Some Iraqis have opined that the death penalty was the only appropriate sentence for the abuses that Staff Sgt. Ivan "Chip" Frederick, 39, inflicted upon inmates at the prison on the western outskirts of Baghdad. Frederick, the highest ranking soldier charged in the prison scandal, admitted that he placed wires in a detainee's hands and told him he would be electrocuted if he fell off a box. Frederick also admitted that he forced prisoners to masturbate.
While people outside the military justice system can debate the respective merits of Frederick's punishment, his was the longest prison sentence yet in connection with the scandal. Because the United States and its military operate under the rule of law, it is likely inconceivable to people who live under dictatorships that punishments could be made to fit the crime. In this case, the military court got it right.
There are ongoing questions about the top-down nature of the prison abuses. Many lower-ranking service members have said they were ordered to follow the instructions of military intelligence officers. Frederick also testified that he was given no training or support in supervising detainees.

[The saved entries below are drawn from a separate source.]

{"formula": "YBaCuFeO5", "sg": "P4mm", "case": "-1.5% biaxial strain in the (001) plane", "xc": "DFT-PBE", "cell length a [angstrom]": 3.836, "unit-cell edge length c [angstrom]": 7.974, "density [g/cm^3]": 6.023, "mean NN distance [angstrom]": 2.064, "shortest Ba–X distance (X in the first shell) [angstrom]": 2.765, "longest Ba–neighbour distance in the first coordination sphere [angstrom]": 2.940, "expt.": "unstrained YBaCuFeO5 (P4mm): a = 3.86, c = 7.64 Å"}
{"formula": "Li8VO6", "sg": "R-3", "case": "+2% biaxial strain in the (0001) plane", "xc": "DFT-PBE", "cell length a [angstrom]": 5.475, "unit-cell edge length c [angstrom]": 14.78, "density [g/cm^3]": 2.628, "mean NN distance [angstrom]": 1.951, "shortest Li–X distance (X in the first shell) [angstrom]": 1.916, "longest Li–neighbour distance in the first coordination sphere [angstrom]": 2.510}
{"formula": "InGaNAs", "sg": "Pm", "xc": "DFT-PBEsol", "cell length a [angstrom]": 6.078, "b-axis length [angstrom]": 3.660, "unit-cell edge length c [angstrom]": 6.671, "density [g/cm^3]": 6.120, "mean NN distance [angstrom]": 2.144, "β (conventional cell) [°]": 90.80}
{"formula": "quartz (silica)", "sg": "P3221", "case": "+0.5% biaxial strain in the (0001) plane", "xc": "DFT-PBEsol", "cell length a [angstrom]": 4.973, "unit-cell edge length c [angstrom]": 5.437, "density [g/cm^3]": 2.570, "mean NN distance [angstrom]": 1.621, "shortest Si–X distance (X in the first shell) [angstrom]": 1.621, "longest Si–neighbour distance in the first coordination sphere [angstrom]": 1.624, "expt.": "unstrained SiO2 (low quartz (α-quartz), P3121): a = 4.913 Å; unstrained SiO2 (β-quartz (low-temperature, trigonal), P3121): density = 2.65 g/cm³ (298 K)"}
{"formula": "Ga4AlAs3Sb2", "sg": "Cm", "case": "-1.6% biaxial strain in the (001) plane", "xc": "DFT-PBE", "cell length a [angstrom]": 13.69, "b-axis length [angstrom]": 4.132, "unit-cell edge length c [angstrom]": 10.29, "density [g/cm^3]": 5.031, "mean NN distance [angstrom]": 2.509, "shortest Al–X distance (X in the first shell) [angstrom]": 2.475}
{"formula": "InGa3N3Sb", "sg": "P3m1", "xc": "rev-vdW-DF2", "cell length a [angstrom]": 3.203, "unit-cell edge length c [angstrom]": 14.37, "density [g/cm^3]": 6.345, "mean NN distance [angstrom]": 2.090, "shortest In–X distance (X in the first shell) [angstrom]": 2.252, "longest In–neighbour distance in the first coordination sphere [angstrom]": 2.252}
{"formula": "Zr3TiN4", "sg": "R-3m", "xc": "DFT-PBEsol", "cell length a [angstrom]": 3.166, "unit-cell edge length c [angstrom]": 30.95, "density [g/cm^3]": 6.999, "mean NN distance [angstrom]": 2.226}
{"formula": "Sr2TiSnO6", "sg": "I4/m", "case": "+3% uniaxial strain along [001]", "xc": "DFT-PBE", "cell length a [angstrom]": 5.606, "unit-cell edge length c [angstrom]": 8.361, "density [g/cm^3]": 5.534, "mean NN distance [angstrom]": 2.126, "shortest Ti–X distance (X in the first shell) [angstrom]": 1.962, "longest Ti–neighbour distance in the first coordination sphere [angstrom]": 2.045}
{"formula": "NaMnAs", "sg": "P4/nmm", "xc": "DFT-PBEsol", "cell length a [angstrom]": 4.029, "unit-cell edge length c [angstrom]": 7.032, "density [g/cm^3]": 4.448, "mean NN distance [angstrom]": 2.664, "expt.": "a = 4.213, c = 7.096 Å (high-resolution X-ray diffraction), density = 4.09 g/cm³ (Cu2Sb type, measured density)"}
{"formula": "Fe2SSe", "sg": "P4mm", "xc": "rev-vdW-DF2", "cell length a [angstrom]": 3.615, "unit-cell edge length c [angstrom]": 5.210, "density [g/cm^3]": 5.433, "mean NN distance [angstrom]": 2.194}
{"formula": "hexagonal GdH3O3", "case": "+0.5% biaxial strain in the (0001) plane", "xc": "DFT-PBE", "cell length a [angstrom]": 6.447, "unit-cell edge length c [angstrom]": 3.609, "density [g/cm^3]": 5.324, "mean NN distance [angstrom]": 1.187, "shortest Gd–X distance (X in the first shell) [angstrom]": 2.463, "longest Gd–neighbour distance in the first coordination sphere [angstrom]": 2.814, "expt.": "unstrained GdH3O3 (P63/m): a = 6.345, c = 3.63 Å, density = 5.56 g/cm³"}
{"formula": "ZnZrH6", "sg": "R-3m", "case": "at 10 GPa", "xc": "DFT-PBEsol", "cell length a [angstrom]": 3.264, "unit-cell edge length c [angstrom]": 15.99, "density [g/cm^3]": 5.492, "mean NN distance [angstrom]": 1.844, "shortest Zn–X distance (X in the first shell) [angstrom]": 1.705, "longest Zn–neighbour distance in the first coordination sphere [angstrom]": 1.705}
{"formula": "HfZrSe2Te2", "sg": "Pm", "xc": "PBE+D3(BJ)", "cell length a [angstrom]": 6.362, "b-axis length [angstrom]": 3.799, "unit-cell edge length c [angstrom]": 6.578, "density [g/cm^3]": 7.133, "mean NN distance [angstrom]": 2.733, "β (conventional cell) [°]": 90.02}
{"formula": "Fe2GeSi", "sg": "P-6m2", "xc": "DFT-PBEsol", "cell length a [angstrom]": 4.868, "unit-cell edge length c [angstrom]": 7.674, "density [g/cm^3]": 6.718, "mean NN distance [angstrom]": 2.374, "shortest Ge–X distance (X in the first shell) [angstrom]": 2.404, "longest Ge–neighbour distance in the first coordination sphere [angstrom]": 2.434}
{"formula": "AsTaF8", "sg": "Cmmm", "case": "at 0.5 GPa", "xc": "PBE+D3(BJ)", "cell length a [angstrom]": 5.915, "b-axis length [angstrom]": 7.372, "unit-cell edge length c [angstrom]": 6.796, "density [g/cm^3]": 4.571, "mean NN distance [angstrom]": 1.905, "shortest Ta–X distance (X in the first shell) [angstrom]": 1.891}
{"formula": "Co2CrO5", "sg": "Cmcm", "xc": "PBE+U", "cell length a [angstrom]": 3.722, "b-axis length [angstrom]": 9.298, "unit-cell edge length c [angstrom]": 9.458}
{"formula": "Sn2SSe3", "sg": "P3m1", "xc": "PBE+D3(BJ)", "cell length a [angstrom]": 3.798, "unit-cell edge length c [angstrom]": 11.91, "density [g/cm^3]": 5.654, "mean NN distance [angstrom]": 2.687}
{"formula": "Cd3Mg4S4Se3", "sg": "R3m", "case": "-1.2% biaxial strain in the (11-20) plane", "xc": "DFT-PBEsol", "cell length a [angstrom]": 4.112, "unit-cell edge length c [angstrom]": 69.92, "density [g/cm^3]": 3.845, "mean NN distance [angstrom]": 2.481, "shortest Se–X distance (X in the first shell) [angstrom]": 2.533, "longest Se–neighbour distance in the first coordination sphere [angstrom]": 2.624}
{"formula": "Sc3AlN4", "sg": "C2/m", "xc": "DFT-r2SCAN", "cell length a [angstrom]": 9.789, "b-axis length [angstrom]": 4.449, "unit-cell edge length c [angstrom]": 8.826, "density [g/cm^3]": 4.216, "mean NN distance [angstrom]": 2.135, "β (conventional cell) [°]": 116.8}
{"formula": "divanadium hydride (V2H)", "sg": "C2/m", "case": "-3% biaxial strain in the (001) plane", "xc": "DFT-PBE", "cell length a [angstrom]": 4.309, "b-axis length [angstrom]": 2.867, "unit-cell edge length c [angstrom]": 4.604, "density [g/cm^3]": 6.051, "mean NN distance [angstrom]": 1.799, "shortest H–X distance (X in the first shell) [angstrom]": 1.799, "expt.": "V2H (C2/m): a = 4.457, b = 3.002, c = 4.476 Å (powder, 300 K, on the paper's own axes)"}
{"formula": "Hf2ZrTiO8", "sg": "P-42m", "xc": "DFT-PBEsol", "cell length a [angstrom]": 5.024, "unit-cell edge length c [angstrom]": 5.037, "density [g/cm^3]": 8.151, "mean NN distance [angstrom]": 1.989, "shortest Ti–X distance (X in the first shell) [angstrom]": 1.860, "longest Ti–neighbour distance in the first coordination sphere [angstrom]": 1.860}
{"formula": "hcp Sn", "sg": "P63/mmc", "xc": "DFT-PBE", "cell length a [angstrom]": 3.359, "unit-cell edge length c [angstrom]": 5.672, "density [g/cm^3]": 7.115, "mean NN distance [angstrom]": 3.359, "shortest Sn–X distance (X in the first shell) [angstrom]": 3.359, "longest Sn–neighbour distance in the first coordination sphere [angstrom]": 3.436, "expt.": "Sn (A5, I41/amd): density = 7.3 g/cm³ (298 K)"}
{"formula": "PbCd4Se5", "sg": "Imm2", "case": "+0.75% biaxial strain in the (010) plane", "xc": "DFT-PBE", "cell length a [angstrom]": 4.459, "b-axis length [angstrom]": 22.62, "unit-cell edge length c [angstrom]": 6.342, "density [g/cm^3]": 5.459, "mean NN distance [angstrom]": 2.717, "shortest Se–X distance (X in the first shell) [angstrom]": 2.685}
{"formula": "In2AlP2As", "sg": "P3m1", "xc": "DFT-r2SCAN", "cell length a [angstrom]": 4.115, "unit-cell edge length c [angstrom]": 10.12, "density [g/cm^3]": 4.403, "mean NN distance [angstrom]": 2.478, "shortest P–X distance (X in the first shell) [angstrom]": 2.358, "longest P–neighbour distance in the first coordination sphere [angstrom]": 2.564}
{"formula": "InGa3Te4", "sg": "P3m1", "xc": "PBE+D3(BJ)", "cell length a [angstrom]": 4.133, "unit-cell edge length c [angstrom]": 16.78, "density [g/cm^3]": 5.580, "mean NN distance [angstrom]": 2.627, "shortest In–X distance (X in the first shell) [angstrom]": 2.608, "longest In–neighbour distance in the first coordination sphere [angstrom]": 2.812}
{"formula": "MgSnCSe", "sg": "R3m", "case": "-2.4% uniaxial strain along [11-20]", "xc": "DFT-PBEsol", "cell length a [angstrom]": 3.855, "unit-cell edge length c [angstrom]": 20.30, "density [g/cm^3]": 4.544, "mean NN distance [angstrom]": 2.241, "shortest Sn–X distance (X in the first shell) [angstrom]": 2.016, "longest Sn–neighbour distance in the first coordination sphere [angstrom]": 2.016}
{"formula": "Zn2SnGeO6", "sg": "R3", "xc": "DFT-PBEsol", "cell length a [angstrom]": 5.154, "unit-cell edge length c [angstrom]": 13.57, "density [g/cm^3]": 6.670, "mean NN distance [angstrom]": 1.945, "shortest Sn–X distance (X in the first shell) [angstrom]": 2.034, "longest Sn–neighbour distance in the first coordination sphere [angstrom]": 2.116}
{"formula": "BaSrMn2O6", "sg": "P-6m2", "case": "spins ferromagnetic", "xc": "DFT-r2SCAN", "cell length a [angstrom]": 5.588, "unit-cell edge length c [angstrom]": 4.860, "density [g/cm^3]": 5.443, "mean NN distance [angstrom]": 2.081}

Frederick, a state corrections officer in civilian life, pleaded guilty to eight counts of conspiracy, dereliction of duty, maltreatment of detainees, assault and committing an indecent act. Although issues raised in his defense echo those of other service members implicated in the prison abuses, Frederick's age, experience as a veteran military police officer and his civilian occupation suggest he should have recognized how his conduct and that of others was abusive, then taken steps to stop it.
His prosecution should not absolve others who outrank the staff sergeant from Buckingham, Va. They allegedly share blame for the outrageous conduct at Abu Ghraib prison. One military intelligence soldier called as a witness in Frederick's case referred to an e-mail from the U.S. command in Baghdad that read, "The gloves are coming off, gentlemen, regarding these detainees." The command, it read, "wants the detainees broken."
While the investigation into the prison abuses is ongoing, there is considerable evidence in the public domain that points to commanders making outrageous demands of the troops in their command, as well as rogue service members who acted on their own. All should be investigated and held to account for their actions. And the world should see clearly how justice is done in a nation ruled by laws, not people.